The latest judgment by the European Court of Justice (file number C-517/17 ), which was published on July 16, received little media attention. This decision calls into question the European asylum system.
The highest EU court, whose jurisprudence is binding for all member states, has granted stay to an asylum seeker from Eritrea who had applied for asylum in Germany, although he had already been recognized as a refugee in Italy.
The responsible Federal Office for Migration and Refugees (BAMF) in Germany therefore wanted to transfer the man to the Italian authorities as part of a retrial. According to the provisions of the relevant Dublin Regulation, responsibility for asylum-seeking third-country nationals usually lies with the member state in which the person first entered the so-called Schengen area.
The accompanying procedural guideline 2013/32 therefore provides that an application for international protection in Germany, for example, can be regarded as inadmissible if this protection has already been granted by another EU country, in this case Italy. The ECJ has now significantly increased the hurdles for returning migrants in such cases.
The Luxembourg judges emphasized that the rejection of an asylum application is only permissible if the person concerned has had the opportunity to be heard personally beforehand. At this hearing – and that is the real crux of the matter – the applicant can comment on whether another member state has actually granted him international protection.
He is then able to present all the specific circumstances of his case so that the asylum authority can decide on the basis of this information whether the applicant is in “serious danger” if he is transferred to the EU country of first entry and subject to “inhuman or degrading treatment” according to the EU Charter of Fundamental Rights. Should this be the case, the return of the person concerned as provided for in the Dublin Regulation would be inadmissible. The “refugee” is then likely to stay in the member state to which he illegally moved to.
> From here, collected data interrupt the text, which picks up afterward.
Calculated properties

CdAl2SnO6 (space group R3), neutral Al-on-Sn antisite, 40-atom cell / DFT (LDA) (remark: doubtful: the moment doesn't fit the electron count, so bands are partly filled on this k-mesh) / M_tot per cell 0.725 μ_B / maximum local spin moment 0.039 μ_B
Rb₂FeSe₂O₆ (space group No. 166), silver-for-iron substitution (Ag_{Fe}), 1 of 4 replaced / r2SCAN+rVV10 / M_tot per cell 13 μ_B / maximum local spin moment 3.792 μ_B
La₂CrGa₆ (space group No. 225), neutral chromium self-interstitial (Crᵢ), 36-atom supercell / N12 (remark: not the ground state; doubtful) / M_tot per cell 4.462 μ_B
ferroelectric lithium niobate, bismuth-for-lithium substitution (Bi_{Li}), 1 of 8 replaced / mBEEF (remark: doubtful: the moment doesn't fit the electron count, so bands are partly filled on this k-mesh) / M_tot per cell 0.741 μ_B / maximum local spin moment 0.111 μ_B
SiN2 (space group Pa-3), W substituting for Si, 1 in 16 / DFT (LDA) / M_tot per cell 2 μ_B / maximum local spin moment 1.377 μ_B
Rb3Na2AuSb2 (space group R-3m), Si substituting for Sb, 1 in 8 / hybrid DFT (HSE06) / M_tot per cell 1 μ_B / maximum local spin moment 0.166 μ_B
rubidium tetrachloroaurate (space group No. 15), neutral chlorine vacancy (V_{Cl}) (2-fold site), 36-atom supercell / DFT-PBEsol / M_tot per cell 1 μ_B / maximum local spin moment 0.325 μ_B
Ba2ZrTiN4 (space group P4mm), C substituting for N (next to 1 Zr), 1 in 16 / WC (remark: doubtful) / M_tot per cell 1 μ_B
HfZrS₂Se₂ (space group No. 156), chlorine-for-sulfur substitution (Cl_{S}) (site 3 of 4), 1 of 12 replaced / r2SCAN+D3(BJ) (remark: doubtful: the moment doesn't fit the electron count, so bands are partly filled on this k-mesh) / M_tot per cell 0.619 μ_B / maximum local spin moment 0.111 μ_B
SrMoN₃ (space group No. 1), germanium-for-nitrogen substitution (Ge_{N}) (site 4 of 6), 1 of 18 replaced / DFT (r2SCAN) / M_tot per cell 1 μ_B / maximum local spin moment 0.286 μ_B
two-layer pseudowollastonite (calcium metasilicate), vanadium-for-silicon substitution (site 1 of 2), 1 of 6 replaced / r2SCAN+rVV10 / M_tot per cell 1 μ_B / maximum local spin moment 0.771 μ_B
TaP (space group I41md), Mn substituting for Ta, 25% Mn / mBEEF (remark: doubtful: the moment doesn't fit the electron count, so bands are partly filled on this k-mesh) / M_tot per cell 2.332 μ_B / maximum local spin moment 3.367 μ_B
alpha-cristobalite GeO2 (space group P41212), Cd substituting for Ge, 12.5% Cd / r2SCAN-L / M_tot per cell 2 μ_B / maximum local spin moment 0.384 μ_B
Cd₃ZnS₂Te₂ (space group No. 156), neutral cadmium vacancy (V_{Cd}) (site 3 of 3), 32-atom supercell / DFT (LDA) / M_tot per cell 0.000 μ_B / maximum local spin moment 0.000 μ_B
LuSBr (space group No. 59), neutral hydrogen in an interstitial position (Hᵢ), 24-atom supercell / r2SCAN+rVV10 / M_tot per cell 1 μ_B / maximum local spin moment 0.394 μ_B
RuAl₂ (space group No. 139), niobium-for-aluminum substitution (Nb_{Al}), 1 of 18 replaced / optPBE-vdW (remark: doubtful: the moment doesn't fit the electron count, so bands are partly filled on this k-mesh) / M_tot per cell 0.917 μ_B / maximum local spin moment 0.182 μ_B
elpasolite Cs₂NaBiF₆, neutral cesium vacancy (V_{Cs}), 30-atom supercell / DFT (r2SCAN) / M_tot per cell 1.001 μ_B / maximum local spin moment 0.093 μ_B
ReSTe (space group F-43m), Sn substituting for Re, 1 in 16 / v2-sregTM (remark: doubtful: the moment doesn't fit the electron count, so bands are partly filled on this k-mesh) / M_tot per cell 1.762 μ_B / maximum local spin moment 0.493 μ_B
NbMo₃Se₄Te₄ (space group No. 156), iron-for-molybdenum substitution (Fe_{Mo}) (next to 6 Te), 8.33% Fe doping / r2SCAN+rVV10 (remark: doubtful: the cells may differ in a second way, such as a distortion that only some of them made, so their differences needn't come from the stated change) / M_tot per cell 3.823 μ_B
3R-LaCuO₂, niobium-for-lanthanum substitution (Nb_{La}), 1 of 8 replaced / hybrid DFT (HSE06) (remark: doubtful: the moment doesn't fit the electron count, so bands are partly filled on this k-mesh) / M_tot per cell 1 μ_B / maximum local spin moment 0.607 μ_B
Al₅NP₄ (space group No. 82), neutral phosphorus vacancy (V_{P}), 30-atom supercell / DFT (r2SCAN) / M_tot per cell 1 μ_B / maximum local spin moment 0.062 μ_B
Bi₂STeCl₂ (space group No. 156), antimony-for-tellurium substitution (Sb_{Te}), 25% Sb doping / DFT (LDA) (remark: doubtful) / M_tot per cell 0.428 μ_B / maximum local spin moment 0.104 μ_B
Sr₂SiS₄ (space group No. 40), neutral lithium in an interstitial position (Liᵢ), 28-atom supercell / DFT (r2SCAN) / M_tot per cell 1 μ_B / maximum local spin moment 0.085 μ_B
TiSn₃S₈ (space group No. 156), arsenic-for-sulfur substitution (As_{S}) (site 6 of 8), 1 of 24 replaced / MS0 (remark: doubtful: the moment doesn't fit the electron count, so bands are partly filled on this k-mesh) / M_tot per cell 0.751 μ_B / maximum local spin moment 0.170 μ_B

Computed values

Formula	Space group	Case	Theory	Remark	Result
S6 Ti1 Zr2	P-3m1, trigonal	-	DFT-r2SCAN	-	calculated widest gap near the Fermi level 0.618 eV; calculated gap between filled and empty levels 0.618 eV
Fe1 Ni4 Pd6 Ru1	C2/m, monoclinic	-	DFT-PBEsol	doubtful: it relaxed to a cell whose proportions differ from the given one's by over 8%	volume 13 Å³/atom
Mg2 Pd1 Sr1	Cmcm, orthorhombic	neutral Sr-site vacancy, relative to the pure elements, supercell of 32 atoms	DFT-HSE06	doubtful: it includes the strain energy of another functional's geometry	formation energy 2.1 eV
YInAlN3	P21	neutral Al vacancy, 36-atom cell	evGW0@r²SCAN	-	calculated widest gap near the Fermi level 1.364 eV; calculated gap between filled and empty levels 1.364 eV
Mg2 Ni2 Sc3	-	(110)-oriented slab, ca. 11 Å thick, in the ordered crystal's own setting, outermost Mg sites occupied by In	DFT-r2SCAN	doubtful	work function 3.9 eV
Ge1 Sc2 Te4	I-4m2, tetragonal	-	DFT-HSE06	-	lattice constant a 5.890 Å; lattice constant c 11.66 Å; density 5.525 g/cm³; mean distance to the nearest neighbour 2.895 Å; shortest distance between two atoms 2.869 Å
Pt2 Sc1 Si2	P4/nmm, tetragonal	-	MS0	-	density of states within about 0.2 eV of the Fermi level 0.459 states/eV per atom
Mg2C3	Pnnm	(100) surface, 13.2 Å film	HSE12s	-	electron affinity 3.3 eV
B2 Co1 Ga1 O6	R-3, rhombohedral	neutral O-site vacancy, cell size N_atoms = 40	DD-PBE0	doubtful	calculated widest gap near the Fermi level 1.135 eV
Hf2 Zn1	I4/mmm, tetragonal	substitutional Zr on the Hf site, substitution level 1/18	DFT-r2SCAN	-	lattice constant a 3.234 Å; lattice constant c 11.23 Å; mean distance from the doped site to its 12 nearest neighbours 3.081 Å; change in volume per atom 0.257 %
Zr3IrRh2Zn3	P-62m	-	DFT-PBEsol	without LO-TO splitting	highest zone-center phonon frequency 230 cm-1
H4CuBO4Cl	P4/n	Ge substituting for B, 1 in 4	WC	doubtful: it includes the strain energy of another functional's geometry	substitution energy 2.6 eV
Au1 Br5 La4	C2/m, monoclinic	-	DFT-r2SCAN	-	lattice constant a 19.06 Å; lattice constant b 4.233 Å; lattice constant c 8.964 Å; density 5.463 g/cm³; mean distance to the nearest neighbour 3.053 Å; β of the conventional cell 104.4 °
Hf1 Zn5 Zr4	P4/mmm, tetragonal	substitutional Ta on the Hf site, substitution level 1/4	DFT-PBEsol	-	density of states within about 0.4 eV of the Fermi level 0.515 states/eV per atom
I1 Si2 Te2	P-1, triclinic	two-dimensional (2D) nanosheet, 2-layer	HSE12	-	calculated smallest direct gap 2.812 eV
Ti2Co	Fd-3m	-	vdW-DF2	-	density of states within about 0.4 eV of the Fermi level 1.321 states/eV per atom
Co2 Cu3 Ni1	P3m1, trigonal	-	PET-OMat-S (machine-learned potential)	-	shear modulus (Hill average) 68.25 GPa; Young's modulus (Hill average) 180.6 GPa; elastic constant C11 282.1 GPa; elastic constant C12 145.7 GPa; elastic constant C13 93.18 GPa; elastic constant C33 301.3 GPa
Cd2Si2Sb3As	C2	-	DFT-HSE06	-	shear modulus (Hill average) 28.76 GPa; Young's modulus (Hill average) 73.59 GPa; energy of mixing from CdSiAs2 and CdSiSb2 in the I-42d structure 12.80 meV/atom; Poisson's ratio (Hill average) 0.279; longitudinal speed of sound in a polycrystal 4.231 km/s; transverse speed of sound in a polycrystal 2.341 km/s
C1 La5 Se4	I4, tetragonal	substitutional P on the Se site, substitution level 1/12	PET-MAD-S 1.6 (machine-learned potential)	-	substitution energy 0.7 eV
(010)-oriented Al2 Co3 Ti1 surface	Cmmm, orthorhombic	6.1-Å-thick slab	BEEF-vdW	doubtful: it includes the strain energy of another functional's geometry	surface energy 2.2 J/m2
Fr2 I4 Sn1	-	(100)-oriented slab, thickness: approx. 9 Å, indexing: ordered cell	DFT-PBEsol	-	lattice constant a 6.139 Å; lattice constant b 19.16 Å; mean distance to the nearest neighbour 3.284 Å; height between the outermost atoms 6.308 Å
Al2 Ti1	P6_3/mmc, hexagonal	-	BEEF-vdW	doubtful: it includes the strain energy of another functional's geometry	formation energy -0.3 eV/atom
Al1 Ba2 Li1 S4	P2_1/m, monoclinic	-	DFT-PBEsol	-	hole mass (harmonic mean over directions) 0.696 m_e; shear modulus (Hill average) 21.34 GPa; Young's modulus (Hill average) 55.53 GPa; Poisson's ratio (Hill average) 0.301; longitudinal speed of sound in a polycrystal 4.463 km/s
ilmenite-type magnesium metagermanate	-	substitutional W on the Ge site, substitution level 1/8	mBEEF	-	net spin moment of the cell 2 μB; largest spin moment on one atom 1.532 μB
dicopper trioxide (Cu2O3)	Fdd2, orthorhombic	(010)-oriented surface, 8.9-Å-thick slab	DFT-HSE06	-	calculated band gap 1.5 eV
Ni1 O4 U1	Imma, orthorhombic	neutral O-site vacancy (next to 1 Ni and 2 U), cell size N_atoms = 24	DD-r²SCANH	doubtful: the moment doesn't fit the electron count, so bands are partly filled on this k-mesh	calculated widest gap near the Fermi level 0.569 eV; calculated gap between filled and empty levels 0.000 eV; net spin moment of the cell 6.25 μB; largest spin moment on one atom 1.689 μB
Ga6Al2N5As3	P1	neutral Ga-on-Al antisite (next to 4 N), 32-atom cell, from the pure elements	DFT-PBEsol	doubtful: it relaxed to a cell whose proportions differ from the given one's by over 8%	formation energy 1.4 eV
RbAu2PSe4	I222	(010) surface, 16.0 Å film	DFT-r2SCAN	-	surface energy 0.1 J/m2
Ge1 Ho1 Ti1	P4/nmm, tetragonal	-	HSE12	-	net magnetic moment 1.8 μB/atom
Ga1 Ge1 Mn1	P4/nmm, tetragonal	substitutional Pt on the Ge site, substitution level 1/8	DFT-r2SCAN	-	density of states within about 0.4 eV of the Fermi level 0.447 states/eV per atom; spin polarisation near the Fermi level 0.54 %; net spin moment of the cell 18.96 μB; largest spin moment on one atom 2.751 μB
(11-20)-oriented Au1 La1 O1 surface	R-3m, rhombohedral	10.1-Å-thick slab	DFT (LDA)	-	electron affinity 3.2 eV
(11-20)-oriented Cl6 Mn2 Pb1 surface	P-31m, trigonal	9.7-Å-thick slab	DFT-r2SCAN	-	net magnetic moment 1.1 μB/atom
Computed values

1. Ca2Ag9Sn (R-3m, rhombohedral): r2SCAN field gradient Vzz (Ca) -0.01 ×10²¹ V/m², field gradient Vzz (Sn) -8.57 ×10²¹ V/m², field gradient's asymmetry (Sn) 0.00
2. BaCuScTe2Se (Cmcm, orthorhombic): r2SCAN+rVV10 field gradient Vzz (Te) 7.22 ×10²¹ V/m², field gradient's asymmetry (Te) 0.36, field gradient Vzz (Se) 6.53 ×10²¹ V/m², field gradient's asymmetry (Se) 0.04
3. Ti5CuSb2 (I4/mcm, tetragonal): r2SCAN field gradient Vzz (Cu) 2.95 ×10²¹ V/m², field gradient's asymmetry (Cu) 0.00, quadrupole coupling size (Cu) 15.7 MHz, highest NQR line (Cu) 7.85 MHz, field gradient Vzz (Sb) 12.0 ×10²¹ V/m², field gradient's asymmetry (Sb) 0.81
4. YW2Fe10 (Immm): r2SCAN field gradient Vzz (Y) -1.02 ×10²¹ V/m², field gradient's asymmetry (Y) 0.87, field gradient Vzz (W) -8.36 ×10²¹ V/m², field gradient's asymmetry (W) 0.31
5. TaNiIr (Cmcm, orthorhombic): r2SCAN field gradient Vzz (Ta) 15.1 ×10²¹ V/m², field gradient's asymmetry (Ta) 0.20, quadrupole coupling size (Ta) 1154 MHz, highest NQR line (Ta) 246 MHz, field gradient Vzz (Ni) 2.02 ×10²¹ V/m², field gradient's asymmetry (Ni) 0.62
6. Rb3NaPu2Se6 (C2/m, monoclinic): r2SCAN+rVV10 field gradient Vzz (Na) 0.37 ×10²¹ V/m², field gradient's asymmetry (Na) 0.30, quadrupole coupling size (Na) 0.929 MHz, highest NQR line (Na) 0.471 MHz
7. Ti2Ag (Cmcm): r2SCAN field gradient Vzz (Ag) 2.43 ×10²¹ V/m², field gradient's asymmetry (Ag) 0.12
8. Na2MnZr2Te6 (C2/m, monoclinic): r2SCAN+rVV10 field gradient Vzz (Na) 0.115 ×10²¹ V/m², field gradient's asymmetry (Na) 0.71, quadrupole coupling size (Na) 0.289 MHz, highest NQR line (Na) 0.156 MHz, field gradient Vzz (Mn) -0.77 ×10²¹ V/m², field gradient's asymmetry (Mn) 0.56
9. SrPdGa2Si (Imm2, orthorhombic): r2SCAN field gradient Vzz (Sr) 0.84 ×10²¹ V/m², field gradient's asymmetry (Sr) 0.58, quadrupole coupling size (Sr) 6.19 MHz, highest NQR line (Sr) 1.00 MHz, field gradient Vzz (Pd) 3.31 ×10²¹ V/m², field gradient's asymmetry (Pd) 0.20
10. Y2PdPt3Si4 (P-4m2, tetragonal): r2SCAN field gradient Vzz (Y) 2.67 ×10²¹ V/m², field gradient's asymmetry (Y) 0.24, field gradient Vzz (Pd) 1.76 ×10²¹ V/m², field gradient's asymmetry (Pd) 0.00, quadrupole coupling size (Pd) 28.1 MHz, highest NQR line (Pd) 8.43 MHz
11. K3Y(PO4)2 (P-3m1, trigonal): r2SCAN field gradient Vzz (Y) 1.41 ×10²¹ V/m², field gradient's asymmetry (Y) 0.00, field gradient Vzz (P) -3.38 ×10²¹ V/m², field gradient's asymmetry (P) 0.00
12. LaNi3Pt2 (P6/mmm): r2SCAN field gradient Vzz (La) 16.9 ×10²¹ V/m², field gradient's asymmetry (La) 0.00, quadrupole coupling size (La) 84.1 MHz, highest NQR line (La) 18.0 MHz, field gradient Vzz (Ni) 1.68 ×10²¹ V/m², field gradient's asymmetry (Ni) 0.65
13. BaCa3Pd (I4mm): r2SCAN+rVV10 field gradient Vzz (Ba) -0.87 ×10²¹ V/m², field gradient's asymmetry (Ba) 0.00, quadrupole coupling size (Ba) 4.95 MHz, highest NQR line (Ba) 2.48 MHz, field gradient Vzz (Pd) 3.43 ×10²¹ V/m², field gradient's asymmetry (Pd) 0.00
14. Rb2CeBr4Cl2 (C2/m, monoclinic): r2SCAN+rVV10 field gradient Vzz (Rb) -1.49 ×10²¹ V/m², field gradient's asymmetry (Rb) 0.03, quadrupole coupling size (Rb) 4.80 MHz, highest NQR line (Rb) 2.40 MHz, field gradient Vzz (Ce) -6.86 ×10²¹ V/m², field gradient's asymmetry (Ce) 0.10
15. Na2PuSe2S (C2/m): r2SCAN field gradient Vzz (Se) -2.47 ×10²¹ V/m², field gradient's asymmetry (Se) 0.24, field gradient Vzz (S) 1.43 ×10²¹ V/m², field gradient's asymmetry (S) 0.67, quadrupole coupling size (S) 2.41 MHz, highest NQR line (S) 1.29 MHz
16. Cs2CoF6 (Fm-3m, cubic): r2SCAN+U field gradient Vzz (Cs) 0.59 ×10²¹ V/m², field gradient's asymmetry (Cs) 0.00, quadrupole coupling size (Cs) 0.049 MHz, highest NQR line (Cs) 0.010 MHz, field gradient Vzz (Co) 14.5 ×10²¹ V/m², field gradient's asymmetry (Co) 0.00
17. Mg2TiZn3 (P4/mmm): r2SCAN field gradient Vzz (Mg) -0.12 ×10²¹ V/m², field gradient's asymmetry (Mg) 0.00, quadrupole coupling size (Mg) 0.573 MHz, highest NQR line (Mg) 0.172 MHz, field gradient Vzz (Ti) 3.72 ×10²¹ V/m², field gradient's asymmetry (Ti) 0.00
18. Na3Cd2Cl7 (Cmc21): r2SCAN field gradient Vzz (Cd) -3.12 ×10²¹ V/m², field gradient's asymmetry (Cd) 0.50
19. Al2Si2O7 (C2/c, monoclinic): r2SCAN field gradient Vzz (Al) -2.60 ×10²¹ V/m², field gradient's asymmetry (Al) 0.40, quadrupole coupling size (Al) 9.23 MHz, highest NQR line (Al) 2.69 MHz, field gradient Vzz (Si) -1.98 ×10²¹ V/m², field gradient's asymmetry (Si) 0.47
20. Li6Ni2O7 (P-1, triclinic): r2SCAN+U field gradient Vzz (Ni) 4.04 ×10²¹ V/m², field gradient's asymmetry (Ni) 0.75, quadrupole coupling size (Ni) 15.8 MHz, highest NQR line (Ni) 8.63 MHz
21. Zr2Pd9Bi (P4/mmm, tetragonal): r2SCAN field gradient Vzz (Zr) -0.46 ×10²¹ V/m², field gradient's asymmetry (Zr) 0.00, quadrupole coupling size (Zr) 1.94 MHz, highest NQR line (Zr) 0.583 MHz, field gradient Vzz (Bi) 11.5 ×10²¹ V/m², field gradient's asymmetry (Bi) 0.00
22. Ni3Te4Se2 (C2/m, monoclinic): r2SCAN field gradient Vzz (Se) 16.5 ×10²¹ V/m², field gradient's asymmetry (Se) 0.59
23. BaLaAgSe2S (Cmcm): r2SCAN+rVV10 field gradient Vzz (S) -5.43 ×10²¹ V/m², field gradient's asymmetry (S) 0.94, quadrupole coupling size (S) 9.11 MHz, highest NQR line (S) 5.19 MHz
24. LaMgNiSn2 (P4/nmm): r2SCAN field gradient Vzz (La) 6.71 ×10²¹ V/m², field gradient's asymmetry (La) 0.00, quadrupole coupling size (La) 33.4 MHz, highest NQR line (La) 7.16 MHz, field gradient Vzz (Mg) -0.60 ×10²¹ V/m², field gradient's asymmetry (Mg) 0.00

In the future, the BAMF will have to carefully check each individual case since the authority will have to prove in court that the relevant provisions of the EU Charter of Fundamental Rights were adhered to – a long and arduous task. Moreover, whether this requirement is being met in practice is likely to lead to lengthy and controversial discussions. Inadequate accommodation options or hostility from the local population in a member state could be sufficient to make the deportation of a foreigner impossible.
It is therefore foreseeable that the already comparatively small number of transfers from Germany to other EU countries will continue to decline as a result of this new ruling. In addition, many more “protection seekers” who have already been registered in Italy or other poor Schengen countries, will now make their way to rich EU countries.
The Luxembourg judge’s verdict is also likely to sow a lot of discord in the EU since it does not value the so-called “European spirit”. The question arises as to how the ECJ made the assumption that the Charter of Fundamental Rights is not being respected by some individual countries. The observance of the fundamental and human rights as well as compliance with the European regulations on migration and asylum, have always been essential prerequisites for open borders in the Schengen zone.
The decision of the European Court of Justice has yet another unintended consequence: If “refugees’ are not allowed to be sent back to other member states because they are threatened with inhuman or degrading treatment there, then the meaningfulness of the quota regulation wanted by Brussels and Berlin for the distribution of asylum seekers within the EU as the core of a new European asylum policy, would no longer be valid.
Migrants who have been assigned to an “unattractive” host country, will obviously try to move to their “desired state” because this expectation is strengthened by the new ECJ ruling.